Monolithic repositories for microservice applications

When starting up a project with multiple components, you have a number of options:

Entirely decoupled services, in separate repositories
Mostly decoupled services, in a single repository

I'd like to discuss why we went with the latter, and what lead us to that path.

The problem: Discrete repositories

A BitBucket screenshot, showing eighteen repositories in one project

In the screenshot above, for one of our my company's live projects that benefits from a micro-services approach, there are eighteen repositories. Roughly half of them are 'deploy' repositories, only used by our CI platform to hold Ansible playbooks or similar.

Which leaves a lot of discrete repositories which must be cloned and set up by any new developer joining the project. As one of the components is an authentication service, practically everything else needs to know where to find that, leaving scripts like this being passed around between developers:

run.sh script showing many environment variables

- And this isn't even one of the more complex ones!
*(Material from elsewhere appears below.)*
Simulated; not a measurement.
{"formula": "HgSnSe", "space_group": "P3m1", "property": "Bader charges", "method": {"name": "r²SCAN+rVV10, with Bader's analysis of the density", "program": "our DFT code", "known_error": "In our tests on over 100 crystals, our DFT code's and VASP's mean charges of an element differed by 0.01 e in the median, and by about 0.3 e at most, in perchlorates, where our DFT code's match a calculation with all the electrons."}, "notes": ["A Bader charge is not an oxidation state: in a salt it's usually smaller, and in an alloy it also counts how the atoms share the space.", "Our own script averages the atoms' charges, and gives any maximum of the density on a bond between two like atoms of a non-metal or metalloid to those atoms.", "Electrons between the atoms, as in an electride, count as an atom's unless the density has a maximum there.", "The values leave out spin–orbit coupling."], "caution": "The crystal's structure or ground state is in some doubt; see the notes after the results.", "structure": {"cell": {"a": 4.23, "c": 5.324}, "sites": [["Hg", "1a", 0, 0, 0], ["Sn", "1b", "1/3", "2/3", 0.3514], ["Se", "1c", "2/3", "1/3", 0.6195]], "relaxed_in": "r²SCAN+rVV10", "starting_structure": "a calculated one from the Alexandria database"}, "values": {"mean_charges_e": {"Hg": -0.05, "Sn": 0.84, "Se": -0.79}, "mean_basin_volumes_Å3": {"Hg": 29.3, "Sn": 23.6, "Se": 29.6}}, "ground_state": {"method": "r²SCAN+rVV10", "program": "our DFT code", "energy_above_hull_meV_per_atom": 82, "magnetic_order": "none"}, "notes_on_the_results": {"notes": ["The remaining notes are on the crystal's structure and ground state.", "Another structure of this formula, one from Alexandria in space group Cmme, lies 39 meV per atom below the crystal.", "The ground state's bands, in r²SCAN+rVV10, touch or overlap only slightly, and that functional can close a real gap.", "Spin–orbit coupling takes the ground state's density of states at the Fermi level from 0.13 to 0.15 per eV per atom."]}, "run_times": {"this_property": ["Our DFT code, r²SCAN+rVV10 single point with Bader charges (3 atoms, 3,159 k-points): 29 s on 4 vCPUs (AMD EPYC)."]}}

One of our (exceedingly bright and capable) developers spent around a day trying to set this up properly. Multiply that out by a few more people joining a project and it starts to become a very expensive issue.

In addition, when a change is made in one component that is required for another, as a developer working on the project you need to keep all the clones in sync, not just the one or two that you happen to be working on, otherwise you end up with very hard to pin down errors.
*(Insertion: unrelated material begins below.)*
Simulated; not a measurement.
{"formula": "Rb2CdThSe4", "space_group": "P2/m", "property": "effective masses", "method": {"name": "r²SCAN+rVV10 without spin–orbit coupling or phonons, as the bare bands' conductivity masses, averaged over each edge's carriers at 300 K", "program": "The DFT code and BoltzTraP2 26.3.1", "known_error": "We have no test on the bands of thorium, whose masses depend strongly on the functional."}, "notes": ["A carrier's mass is the harmonic mean over directions.", "The distance to the next band is the least at one k-point, among the states within 0.1 eV of the edge.", "In reality an actinide's 5f bands are much changed by spin–orbit coupling and by correlation, which are left out, so the figures for any edge that is made of them are only a rough guide.", "Coordinates of k are in the reciprocal axes of the conventional cell.", "The remaining notes are on the crystal's structure and ground state.", "The gap in r²SCAN+rVV10 is typically 20 to 30% too narrow, by our tests."], "values": {"electron_mass_mₑ": 0.49, "electron_masses_by_direction_mₑ": {"along b": 0.33, "at 13° from [101]": 0.47, "at 5° from [10−1]": 0.95}, "electron_density_of_states_mass_mₑ": 0.44, "effective_density_of_conduction_states_at_300_K_per_cm3": 7.4e+18, "conduction_bottom_at": "Γ", "distance_to_the_next_conduction_band_eV": 0.1, "hole_mass_mₑ": 0.91, "hole_masses_by_direction_mₑ": {"along b": 0.39, "at 4° from the normal to the bc plane": 1.9, "at 4° from c": 5.8}, "hole_density_of_states_mass_mₑ": 1.4, "effective_density_of_valence_states_at_300_K_per_cm3": 4.2e+19, "valence_top_at": "zone-boundary point k = (0.5, 0, 0)", "distance_to_the_next_valence_band_eV": 0.34}, "structure": {"cell": {"a": 7.281, "b": 4.284, "c": 8.358, "beta": 108.44}, "sites": [["Rb", "1a", 0, 0, 0], ["Rb", "1e", 0.5, 0.5, 0], ["Cd", "1f", 0, 0.5, 0.5], ["Th", "1g", 0.5, 0, 0.5], ["Se", "2m", 0.2275, 0, 0.6916], ["Se", "2n", 0.2721, 0.5, 0.2925]], "relaxed_in": "r²SCAN+rVV10", "starting_structure": "a calculated one from the Alexandria database"}, "ground_state": {"method": "r²SCAN+rVV10", "program": "dft", "energy_above_hull_meV_per_atom": 40, "magnetic_order": "none"}, "run_times": {"this_property": ["r²SCAN+rVV10 single point with band energies (8 atoms, 36 k-points, bands at 64 k-points): 30 s on 4 vCPUs (Intel Xeon).", "r²SCAN+rVV10 single point with band energies, 5 runs (8 atoms, 36 k-points): from 5 s (bands at 139 k-points) to 24 s (bands at 320 k-points) on 16 vCPUs, summing to 75 s.", "BoltzTraP2, band interpolation and Boltzmann transport (8 atoms, 5 bands, 711 irreducible k-points): 33 s on 4 vCPUs (AMD EPYC).", "Together these used 24 vCPU-minutes."]}}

Our current solution: Monolithic repository + Docker

By way of comparison with the scary image above, here is another of our projects running as a monolithic repository, with four discrete components:

A BitBucket screenshot, showing one repository in one project

And within that repository is a README file, containing the instruction

Steps:

Run docker-compose up -d

And so a new developer can get started on the project in a matter of minutes. It'll take them more time to read about the project components than it will for their setup to come online.

This is perhaps a little unfair. The second project is stateless as it talks to external APIs, so there is no database to pull or image assets to sync. However that is easy enough to solve by writing a simple dump.sh file, as the script author will know where all the services are located and where it will find the database due to the docker-compose.yml file.
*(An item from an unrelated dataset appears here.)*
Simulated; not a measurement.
{"formula": "YZr5", "space_group": "Amm2", "property": "orbital make-up of the electronic states", "method": {"name": "r²SCAN, with Löwdin's projections of the states", "program": "our DFT code", "known_error": "In our tests on 61 crystals, our DFT code and VASP agreed within 0.05 eV on a centre and 1 point on a share nine times in ten, but another choice of orbitals often changes a share by 10 to 60% of itself, and typically moves a centre by 0.1 eV, or by 0.3 for an early metal's d and 0.7 for a metal's p."}, "notes": ["Our DFT code projects the states on free atoms' orbitals, made orthogonal by Löwdin's method, and our own script averages over energy, so counts and shares are approximate.", "A shell's centre is the mean energy of the middle 80% of its filled states, over all its element's atoms, and its marks are the means around their 10% and 90% points. Its count includes its share of the bonds, so a formally empty shell has one too.", "Energies are from the Fermi level, and states are counted down to −17 eV. A shell may have gaps between its marks, so its centre is a mean and needn't be a level. Weight in a distant band can pull a mark far out, and the centre too.", "Densities of states are of both spins, and are converged to about 5%, except beside narrow peaks and in dips. Those at the Fermi level are averaged over about 0.1 eV, so beside a steep edge they take in its tail.", "The rest of the states lies in shells that aren't named, such as most elements' outer s, or in no orbital, as between the atoms. Most metals' empty p shells aren't projected on, so their neighbours' counts and shares take in part of that weight.", "The d shell of Y is wide enough to take in part of the neighbours' states, so its weight in the filled states and at the Fermi level can be too high."], "caution": "The crystal's structure or ground state is in some doubt; see the notes after the results.", "values": {"filled_shells": {"Y 4d": {"electrons_per_atom": 2.2, "centre_eV": -1.32, "lower_mark_eV": -2.6, "upper_mark_eV": -0.3}, "Zr 4d": {"electrons_per_atom": 3.1, "centre_eV": -1.36, "lower_mark_eV": -2.6, "upper_mark_eV": -0.4}}, "states_at_the_fermi_level_per_eV_per_atom": 0.64, "mean_states_per_eV_per_atom_in_ranges_from_the_fermi_level": {"−1.5 to 0 eV": 1.21, "−0.3 to 0 eV": 0.77, "0 to 0.3 eV": 0.8, "0 to 1.5 eV": 1.44}, "shares_at_the_fermi_level_percent": {"Zr 4d": 77, "Y 4d": 11, "the rest": 11}, "states_at_the_fermi_level_per_eV_per_atom_of_its_element": {"Y 4d": 0.43, "Zr 4d": 0.6}}, "structure": {"cell": {"a": 5.208, "b": 3.293, "c": 17.276}, "sites": [["Y", "2a", 0, 0, 0], ["Zr", "2a", 0, 0, 0.3287], ["Zr", "2a", 0, 0, 0.6705], ["Zr", "2b", 0.5, 0, 0.223], ["Zr", "2b", 0.5, 0, 0.563], ["Zr", "2b", 0.5, 0, 0.8857]], "relaxed_in": "r²SCAN", "starting_structure": "a calculated one from the Alexandria database"}, "ground_state": {"method": "r²SCAN", "program": "our DFT code", "energy_above_hull_meV_per_atom": 59, "magnetic_order": "none"}, "notes_on_the_results": {"notes": ["Within 1.5 eV of the Fermi level the density of states, per eV and atom and averaged over about 0.1 eV, is highest (1.79) at +1.25 eV. Within 1.5 eV of the Fermi level it is lowest (0.64) at −0.05 eV.", "The remaining notes are on the crystal's structure and ground state.", "Another structure of this formula, one from OQMD in space group P-62m, lies 11 meV per atom below the crystal."]}, "run_times": {"this_property": ["Our DFT code, r²SCAN single point with density of states (6 atoms, 847 k-points, 5,200-point k-mesh for the density of states): 40 s on 16 vCPUs (AMD EPYC)."]}}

In fact, this is the approach we've taken with the first project. There is a repository in the project simply named the same as the project, which expects to be cloned into the same directory as all the other services.

Fringe benefits

So besides quicker setup, what else do you get?

Cross-service changes

At my current company, we code review every change. If a task requires a change in more than one component, this means multiple code-reviews. For example, adding a new permission to the authentication service that another service will use.

With a modular repository structure, this involves multiple pull-requests, and code-reviews possibly by different people. This can lead to the reviewer losing the context of the change and having to fall back on syntax and code-style issues.

Without a monolithic repository to handle all the component PRs in one place, a reviewer might easily miss a permission being named READ_FOOS on one end and READ_FOO on the other for example.

Encourages knowledge about the structure

With something as convoluted as the first image in this article, as a developer joining the project you would be forgiven for only setting up the parts you absolutely need in order to start work. When it is just as easy to set up the entire project as it is to set up a couple of parts of it, and the connections between the projects are easily expressed single README.md and docker-compose.yml files, it is much easier for a developer to learn how things are set up purely through curiosity.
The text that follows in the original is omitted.